Shruthi M, a college student, finds comfort in such films. “I connect with them a lot,” she says. Another student, Devika M R, enjoys films such as ‘Requiem for a Dream’ and ‘Pan’s Labyrinth’ for “their ability to evoke deep emotions that offer glimpses of today’s reality”.

‘Dark Academia’ is an example of how subtle, dark feelings can hold the young in their grip and present those who follow the aesthetic of the internet subculture as people who romanticise melancholy, death, and love.

Yet, it is just a virtual trend embraced by the youth to project themselves as “literarily and aesthetically high-bred”, some writers feel.

“They enjoy romanticising stuff such as grief and darkness. Some do so for the ‘cool and updated’ tag. They may love the emotions, but won’t be ready to carry the emotional baggage,” says writer Rahul Sankalpa.

Psychologists believe the trend’s positives and negatives are yet to unfold, though there is always a lingering threat of the blues overtaking individual lives. To ground their view, they cite George Gerbner’s ‘Cultivation Theory’, which speaks of how the audience gets influenced by the emotions it is most exposed to.

“When an individual remains in gloom for long, they may feel it is okay to feel low. Worse, they may create situations that lead them to the blues,” says psychologist Jamila Warrier. “It is necessary to be careful of how these themes can reflect on one’s mental well-being.”

Meanwhile, to many like Kaithapram, the current craving for melancholy could be a passing phase. “Times have their own emotional characters. When I was young, the overriding emotion was that of anger at the system. Writings of M T Vasudevan Nair have ample glimpses of it. So every period has a rasa (dominant emotion) of its own,” he says.

To Shalini, however, ‘Dark Academia’ may have positive overtones, which, in due course, “could lead to appreciation of beauty in sobriety”. Also, in all chances, this could be a passing phase “that could add value to the depth of art appreciation”.

Ramadas Rajan, editor of DC publications, finds the ‘Academia’ trend different from the “very organic” attraction that people feel for emotions expressed in works of art.

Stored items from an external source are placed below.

Relaxed structures from a DFT study of an O vacancy holding one H in amorphous In-Ga oxide (In:Ga = 3:1)

They can include metastable forms and reference structures, such as a clean host or a free molecule. Learned potentials proposed many of the starting structures, and made any amorphous part.

A periodic cell (Ga18HIn54O107, charge +1), relaxed in r2SCAN:
180
Lattice="13.2629 0 0 0 13.2629 0 0 0 13.2629" pbc="T T T"
O 8.654 6.018 0.093
O 4.343 10.015 0.103
O 1.501 1.359 0.169
O 9.042 1.107 0.341
O 5.2 7.468 0.417
Ga 7.274 1.504 0.516
O 10.646 8.683 0.559
O 4.038 12.676 0.783
O 0.649 4.123 0.93
O 7.689 9.09 0.961
O 12.324 11.722 0.983
In 7.362 4.783 1.103
O 1.007 9.281 1.103
In 2.588 10.805 1.122
O 9.47 11.353 1.109
In 12.068 5.113 1.243
In 10.331 2.299 1.408
In 4.021 6.08 1.469
In 9.075 7.611 1.524
O 2.014 6.697 1.6
In 5.594 9.209 1.644
O 6.338 11.389 1.632
O 2.916 2.92 1.724
O 5.497 4.695 1.866
In 11.176 10.2 1.96
H 10.514 6.104 2.127
O 6.496 1.395 2.196
O 8.63 3.529 2.249
In 1.722 1.256 2.328
O 1.52 12.249 2.282
O 11.474 3.581 2.441
In 8.111 10.704 2.627
In 5.244 12.942 2.578
In 0.591 7.904 2.721
In 4.651 3.057 2.824
In 1.442 4.655 2.776
O 7.939 6.315 2.778
O 13.037 0.872 3.037
O 3.561 10.309 3.014
Ga 13.004 12.285 2.975
O 4.648 7.626 3.071
O 9.605 9.163 3.075
O 10.024 1.4 3.333
O 13.061 5.997 3.262
O 3.502 0.614 3.391
O 11.272 11.787 3.398
O 3.38 4.871 3.539
O 12.432 9.249 3.479
In 9.611 5.043 3.563
O 6.655 9.346 3.579
In 7.899 2.185 3.866
In 6.554 7.191 4.041
O 0.928 3.103 4.054
Ga 3.527 8.714 4.114
In 2.682 11.992 4.097
O 8.44 12.095 4.119
Ga 10.04 12.96 4.096
In 12.101 2.358 4.214
O 1.712 8.541 4.348
O 5.774 2.578 4.461
O 5.615 12.072 4.454
O 0.561 11.617 4.682
In 10.76 8.837 4.806
O 11.059 4.146 4.902
O 8.363 3.993 4.995
O 5.791 5.454 5.047
O 10.094 6.76 4.964
Ga 5.947 10.336 5.001
Ga 3.953 5.332 5.211
Ga 0.308 9.783 5.211
In 12.218 5.839 5.452
O 10.948 0.191 5.642
O 8.306 1.151 5.623
O 4.472 9.387 5.566
O 3.495 7.003 5.802
O 12.723 7.825 5.805
In 7.104 12.742 5.944
O 2.709 1.478 6.037
O 7.019 7.668 6.012
In 1.426 3.155 6.111
Ga 6.97 4.554 6.11
O 11.927 10.304 6.071
O 3 11.873 6.071
In 4.744 1.999 6.163
O 12.647 2.435 6.3
O 3.58 3.977 6.416
O 0.88 5.279 6.483
In 1.497 7.408 6.486
O 9.551 9.21 6.509
O 6.959 10.664 6.483
In 9.915 3.981 6.663
In 12.343 12.279 6.708
In 8.922 7.143 6.764
O 1.402 9.494 6.78
O 5.496 0.309 7.007
Ga 9.685 0.648 7.024
In 5.163 7.809 6.98
Ga 2.427 0.042 7.058
O 6.248 3.279 7.249
O 11.166 5.504 7.322
O 8.229 5.186 7.364
O 8.664 12.419 7.433
In 3.085 10.41 7.538
Ga 8.534 10.503 7.538
O 0.662 0.101 7.688
O 9.44 2.366 7.847
In 11.438 9.385 7.959
O 5.343 6.076 8.105
O 11.189 0.246 8.232
In 12.595 1.898 8.293
O 1.194 3.11 8.307
O 4.675 9.354 8.311
In 4.541 4.114 8.36
Ga 1.226 5.088 8.482
O 1.913 6.874 8.47
O 10.007 7.554 8.538
O 12.545 11.146 8.637
O 3.082 12.415 8.581
O 4.046 2.04 8.79
O 7.526 9.096 8.794
In 7.679 2.999 8.89
Ga 11.555 6.374 8.928
O 9.855 10.446 8.945
In 4.984 0.096 9.029
O 12.554 7.976 8.982
O 6.416 11.812 9.316
O 12.909 5.111 9.395
Ga 6.044 10.023 9.405
In 0.986 12.156 9.513
O 1.977 10.19 9.555
O 2.9 4.612 9.664
O 6.704 1.343 9.848
Ga 8.814 8.203 9.781
In 1.16 8.207 9.927
In 10.95 12.03 9.878
In 2.405 2.519 10.024
O 6.037 4.026 10.004
In 6.195 6.12 9.967
O 12.138 2.208 10.291
O 8.075 6.559 10.377
O 8.937 3.496 10.546
O 1.708 0.636 10.612
In 7.644 12.912 10.703
O 11.068 6.232 10.793
O 9.652 0.181 10.946
O 5.278 9.51 11
O 4.564 6.623 11.069
O 12.785 12.538 11.054
Ga 3.026 5.604 11.248
In 3.311 10.512 11.151
O 4.354 12.362 11.166
In 10.341 2.201 11.338
O 1.323 6.376 11.288
O 9.514 8.611 11.375
In 5.723 2.479 11.46
In 12.843 4.888 11.473
O 1.068 3.334 11.608
In 9.354 5.279 11.561
O 13.201 8.975 11.662
O 3.703 2.256 11.847
O 2.743 8.53 11.756
In 0.045 1.296 11.852
O 10.801 11.05 11.908
O 7.478 11.249 11.919
In 11.397 7.973 11.983
Ga 4.575 8.191 12.12
In 3.019 0.264 12.385
O 6.424 0.544 12.445
In 13.058 10.931 12.458
O 1.883 11.485 12.452
O 11.022 4.072 12.563
In 8.95 10.058 12.719
O 3.237 4.894 12.937
In 5.669 11.757 12.871
O 11.519 1.3 13.005
O 6.959 3.178 13.011
In 1.249 7.643 13.03
O 12.599 6.548 13.118
Ga 2.14 3.345 13.236
In 10.481 12.736 13.153

A periodic cell (Ga18HIn54O107, charge +1), relaxed in HSE06:
180
Lattice="13.2629 0 0 0 13.2629 0 0 0 13.2629" pbc="T T T"
Ga 2.118 3.335 0.006
O 8.674 5.997 0.088
O 4.325 10.044 0.095
O 1.5 1.334 0.154
O 9.05 1.047 0.444
O 5.179 7.504 0.396
Ga 7.29 1.478 0.529
O 10.655 8.67 0.563
O 3.996 12.704 0.795
O 7.684 9.096 0.925
O 12.266 11.695 0.851
O 0.679 4.148 0.965
In 7.399 4.761 1.095
O 1.01 9.243 1.103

He finds the internet space – once taken by self-help, ikigai, mindfulness, and resilience material – now slowly giving room to “heartfelt feelings”. “This could be why N Mohanan’s short novel ‘Orikkal’, on the passionate love the writer had for a woman when young, is trending now. That said, internet subcultures with dark shades need deeper social engagement and analysis.”